Any assistance would be appreciated.

Thanks,
Mike
 
You really have to measure the current, don't you? The CCS will do whatever it takes to put the preset current into the tube. The max plate voltage specified for the 12AT7 is 300. It's cathode biased, so you would subtract that. It's not really voltage that kills the tubes, it's power.

Tubelab could better answer your questions, but here is all I know about the 12AT7 driver stage, fwiw:

With a generic chinese 12AT7, and the stock compenents in the CCS, at 300 volts, the current into the CCS was 16 ma.

When I jumpered the dropping resistor, it only took 260 volts to achieve 16 ma through the CCS.

In looking at my notes, I don't see where I actually measured the voltage at the plate. I would expect that to vary tube to tube because it wants to deliver a specific current, not voltage.

With a 1 Khz sine wave into the CCS at 1 v p-p, the output sine wave does not clean up until there is at least 230 volts into the CCS. That got 40 v p-p out.

At 250 vdc into the CCS, 1.8 v p-p in, yielded a maximum 70 v p-p out before clipping.

At 300 vdc into the CCS, 3.8 v p-p in, yielded a maximum 140 v p-p out before clipping.

At 350 vdc into the CCS, 4.0 v p-p in, yielded a maximum 190 v p-p out before clipping.

I didn't see the IMD change much as I varyed the voltage, but the load made a difference - it was lower into a Hi-Z load, by quite a lot, than it was into a 600 ohm load.

The SSE driver stage is robust. This may or may not help you - it's all I know about that stage at this point. Maybe if you were more specific about your problem, someone with more knowledge could help you.

I haven't measured leakage across my coupling caps, but I would ASSUME any leakage is undesirable until someone with more knowledge says otherwise.

Win W5JAG
 
Thanks for your info W5JAG.

Specifically the issue I have may have started from day one when I built the SSE 4 years ago. I’ve always had a volume difference between the left and right channels, left channel always dominant. I checked and rechecked every component and both sides compare equally within the component tolerance. Back then both channels sounded very good, just one side louder than the other, so since every else seemed OK I installed a dual concentric volume control so I could balance left and right as needed. At lower volume both were the same, as it went higher the difference grew. It worked well for 4 years. Now the weak right side has developed distortion, severe to the point where I have to use 1K bias resistors for R17/R27 to get good sound with cheap Chinese 6L6GC’s. I can’t even use my newer Tung-Sol 6550’s anymore at any cathode bias without distortion, which use to sound great. Also over the years it seems some of my tubes have gone bad. I’ve gone through 2 or 3 12AT7’s and 2 5AR4’s. Bad luck? I don’t know, but they were NOS, not the new stuff.

════════

Assignment 1: According to the forum thread on the 12AT7 driver stage, what was the maximum output before clipping with 350 vdc into the CCS?
Assignment 2: Explain why, in the forum thread on the 12AT7 driver stage, a dual concentric volume control was installed.

Raw data:
════════

DFT results

Compound & Space group & Case & Functional & Remark & E$_f$ [eV atom⁻¹] \\
\hline
yttrium lutetium bismuth oxide YLuBi$_2$O$_8$ & P-1, #2 & 2 + 2 superlattice & r2SCAN & - & -2.19 \\
Ti$_6$SnPb intermetallic & Pm-3, #200 & 1 + 1 superlattice & rMS-RPBEl & doubtful: it includes the strain energy of another functional's geometry & -0.23 \\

════════

Answer area 1: 190 v p-p

Answer area 2: One channel was louder than the other, with the left always dominant, although everything else seemed OK. The control was installed so that left and right could be balanced as needed.